No it is not homework. My guess is if the vehicle is switched off, those friction losses will eventually bring the vehicle to a stop, however, during the stopping process NO fuel is used. During acceleration back to the same speed, you are again battling friction losses, but at the same time you are supplying enough additional force to get the vehicle up to speed. If that additional force supplied equals the energy saved during the coasting period, then the energy consumption should be the same regardless of whether you are at a constant speed or repeatedly accelerating and coasting. Unless I am missing something here . . . which I feel like I am.

Welcome to the PF.

One thing that you are not taking into account is the average speed of the two methods. Why is that an important consideration in your efficiency calculation?

 

[tauristar]

I believe it is important since fuel efficiency tends to decline at the higher speeds, so if the average of one method is 60mph and the other is 30mph then the lower average speed will save more fuel. Is this correct?

 

[olivermsun]

The real world problem is quite complicated for a whole list of reasons, among them:
a) the rolling friction is not quite constant with speed, although it might be reasonable to take an average value for this
b) the air resistance is, as you say, very nonconstant with speed (~ v^2) and so you cannot just average the speed and plug that into the drag equation
c) the power efficiency of the car is not at all constant (e.g., different for different accelerations).

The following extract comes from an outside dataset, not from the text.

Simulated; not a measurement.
{"formula": "Fe6Sn23", "space_group": "Fm-3m", "property": "relaxed structure and formation energy", "method": {"name": "r²SCAN", "program": "dft", "known_error": "On magnetic metals in our tests, it missed measured formation enthalpies by 0.08 eV per atom and volumes by 2% on average. Its competing phases and elements may have used any of our builds. Put on one zero, their energies agreed within 0.13 meV per atom in nine of ten, but about one magnetic run in fifty ended in another state."}, "notes": ["A learned potential took the relaxation's first steps, and DFT finished it. No distortion of lower symmetry was looked for, except any that an order of spins or orbitals brings, so the crystal may be unstable against one.", "The values with spin–orbit coupling rest on a further run, with no atom moved and the spins started along c. All the others leave it out.", "The hull is built from a list of measured and predicted phases of these elements, in the same method. Most of those were relaxed by a learned potential and then loosely by DFT, which in a few left the potential's cell as it was.", "In our tests the cohesive energies of 22 transition metals missed by 0.4 eV per atom on average, and a compound carries its elements' errors in proportion.", "The states at the Fermi level are averaged over about 0.1 eV.", "A label such as Sn1 counts that element's sites, in the structure's order.", "The formation energy is relative to ferromagnetic bcc Fe and grey Sn.", "Our list of phases has no other structure of this formula, so none was compared.", "r²SCAN puts the magnetic metals Cr, Fe and Co too low in energy beside many of their compounds, so one that has been made can seem unstable, most of all where that element is among its competing phases. In our tests, the formation energies of CoSb, Co₂P, Zr₂Co, HfCo₂, FeGe, FeSi and Cr₃Si lay about 0.1 to 0.2 eV per atom above measured ones, but those of Pt's alloys with Cr or Fe (CrPt₃, FePt, FePt₃ and Fe₃Pt) lay about as far below. r²SCAN puts grey tin, the reference for Sn, about 0.1 eV per atom too far below white tin, the metal (against the real difference in Mehl et al., arXiv:2010.07168). So a metal's formation energy can be about 0.1 eV too high for each Sn atom, as our fit to measured intermetallics also finds, with a wide scatter. That changes its energy above the hull only where elemental Sn is a competing phase.", "r²SCAN can give a metal moments that are too large, or that the real one lacks, and can choose the wrong order."], "caution": "Some of these results are doubtful; see the notes after them.", "values": {"formation_energy_eV_per_atom": 0.239, "energy_above_hull_meV_per_atom": 239, "cohesive_energy_eV_per_atom": 3.31, "band_gap_eV": 0.0, "states_at_fermi_level_per_eV_per_atom": 0.55, "unenhanced_sommerfeld_coefficient_mJ_per_K2_per_mol_of_atoms": 1.3, "density_g_per_cm3": 7.62, "volume_Å3_per_atom": 23.04, "magnetic_order": "antiferromagnetic", "kind_of_order_is_decided_in_this_method": true, "net_moment_μB_per_formula_unit": 0.0, "formation_energy_with_spin_orbit_eV_per_atom": 0.243, "band_gap_with_spin_orbit_eV": 0.0, "states_at_fermi_level_with_spin_orbit_per_eV_per_atom": 0.55, "dimensions_of_bonding": 3, "is_polar": false, "nearest_neighbours_Å": {"Fe–Sn": 2.67, "Sn–Sn": 3.1}, "neighbours": {"Fe": "9 Sn (4 at 2.67, 4 at 2.85 and 1 at 3.61 Å)", "Sn1": "12 Sn at 3.36 Å and 6 Fe at 3.61 Å", "Sn2": "4 Sn at 3.25 Å [tetrahedron]", "Sn3": "3 Fe at 2.85 Å and 10 Sn (3 at 3.18, 1 at 3.25 and 6 at 3.46 Å)", "Sn4": "2 Fe at 2.67 Å (145° apart) and 10 Sn (1 at 3.10, 5 at 3.36 and 4 at 3.46 Å)"}, "lowest_mixture_of_other_formulas": [{"formula": "Sn", "share_of_atoms": 0.793}, {"formula": "Fe", "share_of_atoms": 0.207}], "energy_above_that_mixture_meV_per_atom": 239}, "structure": {"cell": {"a": 13.877}, "sites": [["Fe", "24e", 0.2599, 0, 0], ["Sn", "4a", 0, 0, 0], ["Sn", "8c", 0.25, 0.25, 0.25], ["Sn", "32f", 0.3853, 0.3853, 0.3853], ["Sn", "48h", 0, 0.171, 0.171]], "relaxed_in": "r²SCAN", "before_relaxation": {"source": "a calculated one from the Open Quantum Materials Database", "space_group": "Fm-3m", "cell": {"a": 13.688}, "sites": [["Fe", "24e", 0.258, 0, 0], ["Sn", "4a", 0, 0, 0], ["Sn", "8c", 0.25, 0.25, 0.25], ["Sn", "32f", 0.3871, 0.3871, 0.3871], ["Sn", "48h", 0, 0.1722, 0.1722]]}}, "notes_on_the_results": {"notes": ["In its magnetic order, a distortion strains the crystal by up to 0.2% and shifts atoms by up to 0.04 Å, which is averaged out in the structure that is given."]}, "run_times": {"relaxation_and_ground_state": ["The learned potential PET-OMat, first guess at the structure, which DFT may not use (29 atoms): 9 s on 4 vCPUs (AMD EPYC).", "r²SCAN single point, 7 runs: from 25 s (29 atoms, 16 k-points, spin-polarised) to 95 s (29 atoms, 4×4×4 k-mesh, spin-polarised, light settings) on 4 vCPUs, summing to 7.6 min.", "r²SCAN single point, 6 runs (spin-polarised, light settings): from 14 s to 54 s (both of those: 29 atoms, 4×4×4 k-mesh) on 16 vCPUs (AMD EPYC), summing to 3.5 min.", "r²SCAN single point (58 atoms, 32 k-points, spin-polarised, light settings): 4 s on one H100 GPU.", "r²SCAN relaxation (29 atoms, 4×4×4 k-mesh, spin-polarised, 7 steps): 4.1 min on 4 vCPUs (Intel Xeon Platinum 8488C).", "r²SCAN relaxation, 3 runs (spin-polarised): from 4 s (29 atoms, 5×5×5 k-mesh, 4 steps) to 9 s (58 atoms, 64 k-points, 4 steps) on one H100 GPU, summing to 19 s.", "r²SCAN single point with band energies (58 atoms, 64 k-points, bands at 42 k-points, spin-polarised): 3.5 min on 16 vCPUs (AMD EPYC).", "r²SCAN single point with density of states (58 atoms, 3×3×3 k-mesh, 6×6×6 k-mesh for the density of states, spin-polarised): 2.3 min on 16 vCPUs (AMD EPYC).", "r²SCAN+SOC single point with density of states (58 atoms, 3×3×3 k-mesh, 6×6×6 k-mesh for the density of states): 2.3 h on 16 vCPUs (AMD EPYC).", "Together these used 41 vCPU-hours and 23 s of an H100."]}}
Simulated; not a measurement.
{"formula": "MgCo2Sn2", "space_group": "Pmmn", "property": "magnetic ground state among collinear orders", "method": {"name": "r²SCAN", "program": "dft", "known_error": "On metals of V to Ni other than oxides and halides in our tests, it told rightly whether a magnet has a net moment or is an antiferromagnet in 82 of 96, made strong magnets' net moments 14% too large on average, and gave moments to 13 of 22 that have no magnetic order. Its competing phases and elements may have used any of our builds. Put on one zero, their energies agreed within 0.13 meV per atom in nine of ten, but about one magnetic run in fifty ended in another state."}, "notes": ["The moments are spins alone, and a site's is that within a sphere whose radius is about 0.4 of its atom's shortest bond.", "A label such as Co1 counts that element's sites, in the structure's order.", "The values with spin–orbit coupling rest on a further run, with no atom moved and the spins started along c. All the others leave it out.", "r²SCAN puts the magnetic metals Cr, Fe and Co too low in energy beside many of their compounds, so one that has been made can seem unstable, most of all where that element is among its competing phases. r²SCAN puts grey tin, the reference for Sn, about 0.1 eV per atom too far below white tin, the metal (against the real difference in Mehl et al., arXiv:2010.07168). So a metal's formation energy can be about 0.1 eV too high for each Sn atom, as our fit to measured intermetallics also finds, with a wide scatter. That changes its energy above the hull only where elemental Sn is a competing phase.", "Plain r²SCAN's moments in the antiferromagnetic metals that we tested were about right where the measured ones are large, but 1 to 2 μB too high where those are about 2 μB or less. Plain r²SCAN also gives moments, small or large, to many metals that have no magnetic order."], "caution": "Some of these results are doubtful; see the notes after them.", "structure": {"origin_choice": 2, "cell": {"a": 4.247, "b": 4.381, "c": 9.273}, "sites": [["Mg", "2a", 0.25, 0.25, 0.1713], ["Co", "2b", 0.25, 0.75, 0.0115], ["Co", "2b", 0.25, 0.75, 0.3357], ["Sn", "2a", 0.25, 0.25, 0.4895], ["Sn", "2a", 0.25, 0.25, 0.835]], "relaxed_in": "r²SCAN", "starting_structure": "a calculated one from the Alexandria database"}, "values": {"magnetic_order": "antiferromagnetic", "kind_of_order_is_decided_in_this_method": true, "net_moment_μB_per_formula_unit": 0.0, "site_moments_μB": {"Co1": [1.27, -1.27], "Co2": [0.95, -0.95]}, "with_spin_orbit": {"sizes_of_spin_moments_μB": {"Co": {"from": 0.94, "to": 1.27}}}, "without_it_on_the_same_k_points": {"sizes_of_spin_moments_μB": {"Co": {"from": 0.94, "to": 1.27}}}, "list_of_orders": [{"order": "the ground state's order (spins opposed in all of the Co1–Co2 pairs at 2.96 Å, half of the Co1–Co1 pairs at 3.06 Å, all at 4.26 Å and all of the Co1–Co2 pairs at 6.17 Å)", "energy_meV_per_magnetic_atom": -22}, {"order": "spins opposed in all of the Co1–Co2 pairs at 2.96 Å, half of the Co1–Co1 pairs at 3.06 Å, all at 4.26 Å and none of the Co1–Co2 pairs at 6.17 Å", "energy_meV_per_magnetic_atom": -20}, {"order": "spins opposed in none of the Co1–Co2 pairs at 2.96 Å, half of the Co1–Co1 pairs at 3.06 Å, none at 4.26 Å and all of the Co1–Co2 pairs at 6.17 Å", "energy_meV_per_magnetic_atom": -20}, {"order": "parallel spins (0.3 to 1.0 μB on Co)", "energy_meV_per_magnetic_atom": 0}]}, "ground_state": {"method": "r²SCAN", "program": "dft", "energy_above_hull_meV_per_atom": 111}, "notes_on_the_results": {"notes": ["By their coarse meshes of k-points, the list's energies can be several meV off.", "Spins are opposed in all of the Co1–Co2 pairs at 3.01 Å and in half of the Co1–Co1 pairs at 3.06 Å.", "This is the lowest state found from 24 collinear starts. The list's distances and energies, per Co, are from rougher runs with fewer k-points, on the structure relaxed from parallel spins. With the two compared states relaxed and with the full k-points, this state lies 28 meV per Co below parallel spins. The list leaves out further states, from −17.7 up.", "In its magnetic order, a distortion strains the crystal by up to 0.8%, which is averaged out in the structure that is given."]}}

In practice I have read results showing that some patterns of speeding up and slowing down can (in some cases, and usually not to zero speed) result in better overall economy for a certain car. I wouldn't really recommend it for other reasons though (e.g., safety). ;)

 

[berkeman]

I believe it is important since fuel efficiency tends to decline at the higher speeds, so if the average of one method is 60mph and the other is 30mph then the lower average speed will save more fuel. Is this correct?

Well, I was thinking about it from the other direction. For the comparison to be valid, you would need to have the same average speed for the two methods of travel, in order to say anything meaningful about their relative fuel efficiencies.

 

[Dmytry]

the accelerating and coasting would require less energy for same distance. It is very easy really. Assuming only air friction - the drag force equals energy transferred to air per distance travelled. Accelerating and coasting, except for brief times at 60mph, always has lower drag force, i.e. transfers less energy to the air per distance travelled.
There is only air friction, so the energy transferred to air is equal to the energy lost for travel.

Now the much more interesting question would be - is it more efficient to accelerate and coast, than to move with same average speed at constant speed?
There again moving at constant speed is most efficient but it is a little bit more difficult to show, especially without calculus. Basically, boils down to average of cubes vs cube of averages. (the energy lost per time, i.e. the power put into moving the air, is proportional to velocity cubed . We have average of velocities at all times cubed, for average power transferred to air, versus a cube of average velocity).

ahh, and also, you need some infinitesimal regular friction at least, for car to ever stop. If it is only air friction, it will never stop. Also without any non-air friction, it will get from point A to point B eventually by Brownian motion, but it will be a looooong while. Or a minimum speed at which you declare car stopped and start accelerating again.